__Exercise brief__:
List every person who is mentioned by name in the band interview, leaving out the single letters that mark who is speaking. Give each person once.

__Reading text__:
B: I think the starting show was at the Satellite, that kind of kicked it off.
J: Yeah, our first show was our first day of tour (laughs) at the Satellite. And then, our friend Ryan Heffington, who is a dancer, and does Sweaty Sundays, he was doing a thing at the LACMA that was called Heavy Metal Parking Lot, where they shut down the streets downtown underneath the overpass. We recorded a bunch of music and he had his dancers choreograph a dance routine to our music. And then we played live, outside on the street. Patrick was hired to do the sound for that event.
B: I knew of Patrick, and he had come to the show and was really into it.
B: And Patrick had done a lot of recording and engineering in New York for several years before. When we found out that Patrick knew how to do sound, and he knew about microphones and recording and all that, he became our go-to guy, because we needed someone to do sound for that LACMA thing.
P: And I really needed money. I think Ryan asked me to do the sound for that LACMA thing. I just went to every Zig Zags show, and met them at a party or something.
J: And then we asked him to record us. So he recorded our first ever demos, just guitar and drums. Then we played a show at the Silverlake Lounge and I was really wasted afterwards and I just went up to him and asked him if he wanted to be in the band.
B: We were kind of looking for a bass player. And we had tried out friends and stuff, and it wasn’t really clicking.
P: Then it was another thing of just adding another guitar player, because I didn’t play bass. But I always wanted to play bass in a band. I didn’t have one, but Jed had one, that I still use, and we just started jamming. That’s kind of how it all went down.
Do you guys think you’ll ever do a side project where it’s just three guitars?
J: We did a song with three acoustic guitars, a country song, that’s like all about how we’re so broke and we live in Florida (because Patrick’s from Florida) and we’re so down on our luck that we have to sell peaches back to Georgia. (Sings) I live in Floridaaa, selling peaches at the borderrr, the border of Georgia, and I’m thinking bout you”. (laughs)
B: It’s the last song, the secret song, on the Burger Records tape we put out.
P: I don’t think anyone has ever heard it because I did the sequencing so there was five minutes of silence before it. No one has ever said anything so I don’t think anyone has ever heard it.

__Source material__:
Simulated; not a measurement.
{"material": "F-43m ZrCoBi(110) on R-3m NaHF₂(11-20)", "family": "junctions of semiconductors and insulators", "design": {"substrate": "NaHF2", "film": "ZrCoBi", "fit": 1}, "method": "One abrupt interface between two stoichiometric slabs in vacuum, at 0 K, with the film strained to the substrate. Indices are on the axes of each space group's standard setting. Each crystal was relaxed beforehand in r²SCAN+rVV10 in VASP. The learned potential PET-MAD ranked its faces and endings, and with D3 chose the arrangement, and but for magnetic metals and some other magnets set the film's thinning and inner displacements and each slab's far face, which DFT holds as they are. r²SCAN+rVV10 in our DFT code (PAW, 480 eV, dipole correction) relaxed up to 6 Å on each side of the interface, and the same atoms of each slab alone, for up to three pairs of endings. The values are those of the pair with the highest work of separation less the cost of its two cuts, which is the potential's less what the bare slabs gain in DFT. Band edges are those of the unstrained bulk crystals in HSE06, plus any spin–orbit shift from r²SCAN in VASP, lined up by the atoms' potentials in each slab's middle, and followed to the interface along any field there.", "check_against_measurements": {"summary": "The valence offsets were compared with published measurements on 103 pairs, whatever face was measured, and the conduction offsets on 40, many of them derived from measured gaps. They were 0.91 and 0.93 eV off (root mean square). Half of the valence offsets were within 0.38 eV, but 19 missed by over 1 eV, and the worst by 3.9 eV. Sorted afterwards, those with a face that is said to be made neutral by a partly filled plane, or with a warning of a field, did no better than predicting no change, and those with a gap of over 6 eV were about 1.2 eV off. The work and the dipole are unchecked. About a fifth of the library was added after this comparison: most of its magnets, ordered alloys and semimetals, every crystal of over 24 atoms, and those with Pr, Nd or a noble gas.", "properties": {"valence offset": {"bar": "missed, with a mean error in a change of 0.92 eV, against a bar of 0.35 and 1.76 for predicting no change", "least_change_taken_as_resolved": "0.95 eV"}, "conduction offset": {"bar": "missed, with a mean error in a change of 0.70 eV, against a bar of 0.35 and 1.42 for predicting no change", "least_change_taken_as_resolved": "0.95 eV"}}}, "known_limit": "Our DFT code often warns that a k-mesh, which is shifted off Γ, lacks the crystal's symmetry. For 107 bulk crystals with that warning, the HSE06 gaps were within 0.1 eV of VASP's. Its effect on the slabs is untested.", "warnings": ["Nothing tests how far the two crystals would react in time, or whether this interface could be grown. Other faces, endings or oxygen contents can give very different values."], "caution": "Some of these results are doubtful; see the notes after them.", "substrate": {"formula": "NaHF2", "space_group": "R-3m", "lattice_lengths_A": [3.359, 3.359, 13.72], "face": "(11-20)", "cells_in_the_ending": 1, "outer_planes_before_relaxing": "NaHF₂, NaHF₂ at 1.7 Å", "on_the_relaxed_bare_face": "each element's outermost atom lies at a depth of 0.0 Å for H, 0.0 Å for F and 0.1 Å for Na", "hse06_gap_eV": 9.41, "r2scan_rvv10_gap_without_spin_orbit_coupling_eV": 7.84, "spin_orbit_coupling_included": false, "bare_ionisation_energy_eV": 9.72, "bare_electron_affinity_eV": 0.31}, "film": {"formula": "ZrCoBi", "space_group": "F-43m", "lattice_lengths_A": [6.167, 6.167, 6.167], "face": "(110)", "cells_in_the_ending": 1, "outer_planes_before_relaxing": "ZrCoBi, ZrCoBi at 2.2 Å", "on_the_relaxed_bare_face": "each element's outermost atom lies at a depth of 0.0 Å for Bi, 0.5 Å for Co and 0.5 Å for Zr", "note": "The lattice lengths are the unstrained crystal's, and the bare levels the strained film's.", "hse06_gap_eV": 1.3, "r2scan_rvv10_gap_without_spin_orbit_coupling_eV": 1.14, "spin_orbit_coupling_included": true, "bare_ionisation_energy_eV": 4.57, "bare_electron_affinity_eV": 3.27}, "fit": "3 cells of ZrCoBi(110) on 3 of NaHF₂(11-20), with [001] along [2-201], in 79.8 Å² and 231 atoms; the film is strained by +3.0% and −4.0% in the plane and +0.1% along its normal", "values": {"valence_offset_eV": 6.6, "conduction_offset_eV": -1.51, "work_of_separation_J_per_m2": 0.69, "shortest_distance_across_A": 2.07, "interface_dipole_eV": 1.45, "alignment": "straddling (type I), with the lower conduction edge in ZrCoBi and the higher valence edge in ZrCoBi"}, "standard_errors": {}, "definitions": {"valence_offset_eV": "The film's valence edge less the substrate's.", "conduction_offset_eV": "The film's conduction edge less the substrate's.", "work_of_separation_J_per_m2": "The energy to part the interface into two relaxed slabs, with the film still strained.", "shortest_distance_across_A": "The shortest distance between an atom of the substrate and one of the film.", "interface_dipole_eV": "How far joining raises the film's levels against the substrate's, from where a common vacuum level puts them."}, "search": ["the learned potential PET-MAD, with D3's dispersion, relaxed 32 placings, and has a work of separation of 0.85 J/m² for this one", "NaHF₂ ends, before relaxing and in one cell of its face, in NaHF₂, NaHF₂ at 1.7 Å", "ZrCoBi ends, before relaxing and in one cell of its face, in ZrCoBi, ZrCoBi at 2.2 Å"], "other_endings": [], "bonding": "shortest distance across 2.07 Å (Zr–F, the film's atom first); contacts within 1.17 times their covalent radii and 0.7 Å of both atoms' shortest: Zr–F 3.8 per nm² at 2.07–2.19 Å, Co–Na 2.5 per nm² at 2.89–3.14 Å, Bi–Na 3.8 per nm² at 3.18–3.51 Å", "structure": {"cell_A": [[2.696, 5.356, 0.0], [-12.207, 5.356, 0.0], [0.0, 0.0, 56.0]], "symbols": "Na H F F Na H F F Na H F F Na H F F Na H F F Na H F F Na H F F Na H F F Na H F F Na H F F Na H F F Na H F F Na H F F Na H F F Na H F F Na H F F Na H F F Na H F F Na H F F Na H F F Na H F F Na H F F Na H F F Na H F F Na H F F Na H F F Na H F F Na H F F Na H F F Na H F F Na H F F Na H F F Na H F F Zr Co Bi Zr Co Bi Zr Co Bi Zr Co Bi Zr Co Bi Zr Co Bi Zr Co Bi Zr Co Bi Zr Co Bi Zr Co Bi Zr Co Bi Zr Co Bi Zr Co Bi Zr Co Bi Zr Co Bi Zr Co Bi Zr Co Bi Zr Co Bi Zr Co Bi Zr Co Bi Zr Co Bi Zr Co Bi Zr Co Bi Zr Co Bi Zr Co Bi Zr Co Bi Zr Co Bi Zr Co Bi Zr Co Bi Zr Co Bi Zr Co Bi Zr Co Bi Zr Co Bi", "substrate_atoms": 132, "positions_from_the_learned_potential_A": [[-7.23, 5.36, 7.3], [-5.88, 8.04, 7.18], [-4.9, 8.59, 7.2], [-6.87, 7.49, 7.19], [-8.37, 8.04, 8.82], [-4.75, 5.36, 8.94], [-3.71, 5.81, 8.92], [-10.76, 4.91, 8.93], [-7.24, 5.36, 10.63], [-5.89, 8.04, 10.58], [-4.84, 8.46, 10.58], [-6.94, 7.61, 10.58], [-8.37, 8.03, 12.31], [-4.76, 5.36, 12.31], [-3.71, 5.8, 12.31], [-10.77, 4.91, 12.31], [-7.24, 5.36, 13.99], [-5.89, 8.03, 13.99], [-4.85, 8.48, 13.99], [-6.94, 7.59, 13.99], [-8.37, 8.03, 15.67], [-4.76, 5.36, 15.67], [-3.71, 5.8, 15.67], [-10.77, 4.91, 15.67], [-7.24, 5.36, 17.35], [-5.89, 8.03, 17.35], [-4.85, 8.48, 17.35], [-6.94, 7.59, 17.35], [-8.37, 8.03, 19.03], [-4.76, 5.36, 19.03], [-3.71, 5.8, 19.03], [-10.77, 4.91, 19.03], [-7.26, 5.37, 20.69], [-5.82, 8.05, 20.8], [-4.78, 8.49, 20.87], [-6.87, 7.61, 20.71], [-8.31, 8.01, 22.34], [-4.73, 5.61, 22.45], [-3.65, 6.01, 22.55], [-10.79, 4.9, 22.46], [-7.07, 5.65, 24.14], [-6.28, 8.24, 24.79], [-5.96, 3.78, 24.71], [-6.45, 7.91, 23.86], [-12.2, 5.36, 7.3], [-10.85, 8.04, 7.18], [-9.87, 8.59, 7.2], [0.37, 2.13, 7.19], [-1.13, 2.68, 8.82], [-9.72, 5.36, 8.94], [-8.68, 5.81, 8.92], [-0.82, 4.91, 8.93], [-12.21, 5.36, 10.63], [-10.86, 8.04, 10.58], [-9.81, 8.46, 10.58], [0.3, 2.25, 10.58], [-1.14, 2.68, 12.31], [-9.72, 5.36, 12.31], [-8.68, 5.8, 12.31], [-0.83, 4.91, 12.31], [0.0, 0.0, 13.99], [1.35, 2.68, 13.99], [-9.81, 8.48, 13.99], [0.3, 2.23, 13.99], [-1.14, 2.68, 15.67], [-9.72, 5.36, 15.67], [-8.68, 5.8, 15.67], [-0.83, 4.91, 15.67], [0.0, 0.0, 17.35], [1.35, 2.68, 17.35], [-9.81, 8.48, 17.35], [0.3, 2.23, 17.35], [-1.14, 2.68, 19.03], [-9.72, 5.36, 19.03], [-8.68, 5.8, 19.03], [-0.83, 4.91, 19.03], [-9.51, 10.68, 20.68], [-10.84, 8.0, 20.75], [-9.8, 8.44, 20.73], [0.32, 2.2, 20.77], [-1.11, 2.54, 22.42], [-9.75, 5.33, 22.53], [-8.68, 5.77, 22.57], [-0.88, 4.76, 22.6], [2.46, 4.98, 24.1], [-10.4, 7.33, 24.21], [-10.33, 8.12, 23.62], [-10.56, 6.13, 24.92], [-2.27, 5.36, 7.3], [-3.61, 2.68, 7.18], [-2.63, 3.24, 7.2], [-4.6,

__Output__:
Ryan Heffington, Patrick, Jed